5. If you were right, assert yourself and stand your ground based upon an honest re-evaluation of your work.
6. If you review books, poetry, and art, be honest but not brutal about it. Do not crush the author’s spirit. Rather, offer suggestions about what should have been done so the writer can revise it or make corrections in following works. Always keep in mind that when a person writes, he/she has generally invested their soul and love into what they have produced.
7. Do not lose sleep over nitpicking criticism. If you must, send the critic a pen with the suggestion to rewrite or edit the book to correct its errors.

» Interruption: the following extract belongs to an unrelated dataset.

[-4.01, 9.47, 34.46], [-0.14, 12.21, 34.12], [1.76, 3.13, 32.75], [3.62, 8.65, 32.41], [-1.66, 11.12, 32.07], [-4.31, 9.19, 31.39], [2.83, 8.08, 50.91], [0.29, 6.27, 50.06], [-1.01, 3.26, 49.72], [2.85, 6.01, 49.41], [-1.2, 5.22, 47.99], [2.67, 7.96, 47.72], [-1.77, 2.73, 47.44], [1.31, 4.92, 47.3], [-1.14, 5.28, 45.23], [1.94, 7.46, 45.13], [3.5, 10.57, 44.77], [1.37, 4.97, 44.54], [-2.66, 4.23, 43.05], [1.18, 6.98, 42.82], [-0.09, 3.97, 42.48], [2.96, 10.19, 41.91], [-2.34, 4.47, 40.23], [2.68, 7.92, 39.67], [1.42, 4.91, 39.32], [3.27, 10.42, 39.1], [1.22, 6.91, 37.6], [-2.9, 4.08, 37.39], [0.65, 4.43, 37.01], [3.73, 6.62, 36.91], [1.31, 7.0, 34.85], [2.39, 11.94, 34.85], [-0.05, 3.95, 34.45], [3.81, 6.68, 34.12], [-0.21, 5.9, 32.77], [1.62, 11.4, 32.39], [2.31, 5.61, 32.07], [-0.28, 3.7, 31.36]], "largest_force_eV_per_A": 0.028}, "run_times": ["structure search with the learned potential PET-MAD and D3 (264 atoms): 826 s on 16 vCPUs (AMD EPYC).", "r²SCAN+rVV10 potentials and edges of a bulk crystal in our DFT code (14 atoms): 7 s on 16 vCPUs (AMD EPYC).", "HSE06 band edges of a bulk crystal in our DFT code (14 atoms): 20 s on 16 vCPUs (AMD EPYC).", "r²SCAN+rVV10 relaxation of a slab in our DFT code, 3 runs (96 to 264 atoms): 151 to 1,602 s each on 16 vCPUs (AMD EPYC, Intel Xeon).", "r²SCAN+rVV10 single point of a slab in our DFT code (264 atoms): 1,073 s on 60 vCPUs (Intel Xeon).", "r²SCAN+rVV10 single point of a slab in our DFT code, 2 runs (96 to 168 atoms): 244 to 337 s each on 16 vCPUs (AMD EPYC, Intel Xeon)."]}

8. When you write, make it the best you can do. Get a good editor to help you refine the work, which will protect you from a lot of grief.
9. Continue to improve your craft without sacrificing your unique style of presentation. No two writers, no two people, including identical twins, are the same. Our uniqueness makes us individuals.
10. Believe in yourself. If you do not believe in what you have written, do not expect anyone else to either.
11. I know that I am “not wrapped too tight,” that I sometimes “row with only one oar” but I also know that I am a good historian and a thorough researcher. I know that not everyone likes what I write. Fine. If they bought the book and threw it away, I still will get my royalty.
Like Popeye, “I y’am what I y’am and that’s all that I y’am.” I will not change how I write or the subject about which I write. “Can’t make a silk purse out of the wrong end of the pig.” Above all, I know that I have flaws and am not perfect but I have determined that I need to follow my own admonition regarding critics: “Stand to It and Give Them Hell.”